'Indian politics is at the cusp of a profound transformation'
Amulya Gopalakrishnan Posted online: Thursday , Feb 04, 2010 at 0150 hrs
New Delhi : A 600-page doorstopper of a book, The Oxford Companion to
Politics in India, was launched by Union Minister for Human Resource
Development Kapil Sibal on Wednesday. Co-edited by distinguished
academics and public intellectuals Niraja Gopal Jayal and Pratap Bhanu
Mehta, the volume is a guide to the many facets of Indian politics, at
a moment of major transition.
The essays in this collection are "many windows into the house of
Indian democracy," said Jayal — a "phenomenon more celebrated than
understood". Contributors (who include political scientists,
economists and sociologists) had a demanding mandate — to be valuable
to specialists as well as accessible to a general reader.

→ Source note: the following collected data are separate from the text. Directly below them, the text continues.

Simulation summary

ordered NbGaGe0.5Si0.5 (Cmcm, No. 63) by r²SCAN -> calculated band gap 0.00 eV
Th3Te (Pbcm, No. 57) by GGA-PBEsol -> theoretical density 11.07 g/cm^3, formation energy with respect to competing phases 159 meV per atom, DOS(EF) 1.23 per eV per atom
Cu2Si2S5(100) (Cmc2_1, No. 36), against: water by HSE06, as a correction to r2SCAN+rVV10 -> HSE06 ionisation potential (IP) 5.81 eV, depth of the HSE06 conduction band minimum below the vacuum level 3.15 eV
Co10GeB3 (Fm-3m, No. 225) by r²SCAN -> maximum magnetic moment on an individual atom 1.65 Bohr magnetons, saturation magnetization 0.99 T, absolute DOS spin polarization at EF 73 %, ferromagnetic stabilization energy relative to the lowest competing magnetic order 54 meV per magnetic atom
ordered Mg0.75Cd0.25VF4(101) (Imm2, No. 44) by r2SCAN+U (remark: may be polar) -> E_surf 0.80 J/m2
LuMnVO4 (P4_122, No. 91) by r²SCAN -> modulus of elasticity in shear 58 GPa, elastic modulus 155 GPa
GaSbO4 (P2_12_12, No. 18) by HSE -> calculated band gap 3.41 eV
Fe8Sb2O15 (R32, No. 155) by r2SCAN+U -> enthalpy of formation -1.64 eV/atom
YBiTeO6 (P2_12_12_1, No. 19) by HSE -> magnetic moment 0.00 μ_B/atom
beta-GaS by the study of doping limits (r2SCAN+rVV10, against HSE06's band edges) -> p-type Fermi level limit above Ev -0.45 eV, n-type doping limit below the conduction band minimum -0.31 eV
OsP4 (P-1, No. 2) by r2SCAN+rVV10 -> average volume per atom 16.2 Å^3/atom
ScIr2O6 (P-31m, No. 162) by r²SCAN -> enthalpy of formation -1.60 eV/atom
Nb3Mo3TlIn2B6 (Immm, No. 71) by r2SCAN+rVV10 -> theoretical density 8.38 g/cm^3, formation energy with respect to competing phases 36 meV per atom, energy of cohesion 6.12 eV/atom, DOS(EF) 0.36 per eV per atom
PdCu5AlAs2 (R3m, No. 160) by r²SCAN -> average volume per atom 15.4 Å^3/atom
RbTa3Mo6Si18N36 (P-6, No. 174) by r²SCAN -> modulus of elasticity in shear 46 GPa, elastic modulus 114 GPa
Ti9W2O24 (C2, No. 5) by r2SCAN+rVV10 -> bulk elastic modulus 129 GPa
CaRhO3 (Pnma) by r²SCAN -> theoretical density 5.69 g/cm^3, formation energy with respect to competing phases -23 meV per atom, energy of cohesion 5.13 eV/atom, DOS(EF) 0.21 per eV per atom
Ti3BO (Pmn2_1, No. 31) by GGA-PBEsol -> bulk elastic modulus 195 GPa
K2MgCl4 (Fd-3m) by HSE -> calculated band gap 6.42 eV
Pb3CuRu4O14 (R-3m, No. 166) by r²SCAN -> average volume per atom 12.1 Å^3/atom
NaLi6Pb8Cl24 (C2) by HSE -> enthalpy of formation -1.42 eV/atom
Zn2SiO4 (R-3, No. 148) by r2SCAN+rVV10 -> average volume per atom 12.3 Å^3/atom; vs experimental value: volume = 12.42 Å³/atom (diffraction)
K2SrBr4 (Pbam) by r²SCAN -> modulus of elasticity in shear 7 GPa, elastic modulus 19 GPa
BaIrO3 (P6_3cm, No. 185) by r²SCAN -> elongation of the equilibrium crystal shape 2.36, equilibrium morphology flatness 1, percentage area of the main crystallographic form in the equilibrium habit 70 %, surface energy weighted by Wulff facet area fractions 0.71 J/m2, formation energy of a 5-nanometer particle -1.733 eV/atom, sphericity Ψ of the equilibrium particle shape 0.85
ScSbO4 (P2_1/c, No. 14) by G0W0@r2SCAN -> bandgap calculated with G0W0 4.69 eV
Na2SiO3 (Cmc2_1, No. 36) by HSE -> calculated band gap 5.69 eV
Ga2Si2O7 (P21/c) by a search for surface states (r2SCAN) (remark: may differ on a face or cut of like energy; a learned potential puts a cut that couldn't be used 0.24 J/m² lower) -> calculated band gap of the surface at the semilocal level 4.01 eV
Ta3VAsP3 (Pmm2) by GGA-PBEsol -> average volume per atom 15.2 Å^3/atom
Cs2BeI4 (P2_1/m, No. 11) by G0W0@r2SCAN -> bandgap calculated with G0W0 6.24 eV
Ni2O3(01-12) (R-3c, No. 167) by RPBE -> DFT (RPBE) adsorption energy for H* -1.08 eV, RPBE-calculated adsorption energy E_ads for OOH 3.93 eV, DFT-RPBE adsorption energy of atomic hydrogen minus that of OOH -5.02 eV
ordered Cs0.5K0.5InSbTe (P-1, No. 2) by r2SCAN+rVV10 -> modulus of elasticity in shear 8 GPa, elastic modulus 21 GPa
ErCl2 (P6_3/mmc, No. 194) by r2SCAN+D4 (remark: 4f moments left out) -> magnetic moment 0.00 μ_B/atom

First-principles data

compound & symmetry & case & functional & remark & result \\
\hline
YMnBi$_2$ intermetallic & I4/mmm & biaxially strained by +1.5% in the (100) plane & MACE-MPA-0 (machine-learned potential) & - & strain energy 2.743 meV per atom; half-trace of the in-plane stress tensor (compression negative) 1.114 GPa \\
Cd$_3$S$_2$Te & P3m1 & under biaxial strain of -3% in the (0001) plane, other dimensions fixed & DFT (LDA) & - & strain energy 22.25 meV per atom; half-trace of the in-plane stress tensor (compression negative) -4.470 GPa \\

Like the
recent Oxford Companion to Economics, this is a reference work with
all the boldface names of Indian social science — from Kanti Bajpai to
Ramachandra Guha, Partha Chatterjee to Christopher Jaffrelot and many,
many more.
The Indian democratic experiment had not been spectacularly responsive
to the needs of citizens, said Jayal. In India, "a reasonably robust
democracy has not yielded a reasonably egalitarian, let alone just,
social order". Applauding the editors for taking on Indian politics
"in its historical context, thematic context and narrative context",
Kapil Sibal took on Jayal's statement to deliver an expansive take on
India's achievements. "When colonial rule ended, we were left with a
command economy, no enterprise worth its name, no industrial economy,
and rain-fed agriculture — how could you have served an egalitarian
agenda?" As a minister formulating education policy, Sibal said he was
constantly confronted with India's staggering diversity, and the
awareness that one model would never fit all. He also discussed the
Constitution — "one of the most democratic documents in the history of
mankind".
"Despite all the problems and challenges of Indian democracy, we are
on the cusp of a profound transformation," said Pratap Bhanu Mehta.
The challenge of describing these momentous times lies in telling the
difference between what is structural and necessary, and what is
contingent about these changes. Mehta said it was exhilarating to be
reminded of "the stakes of what it is we are studying", and "what an
extraordinary subject the study of Indian politics is".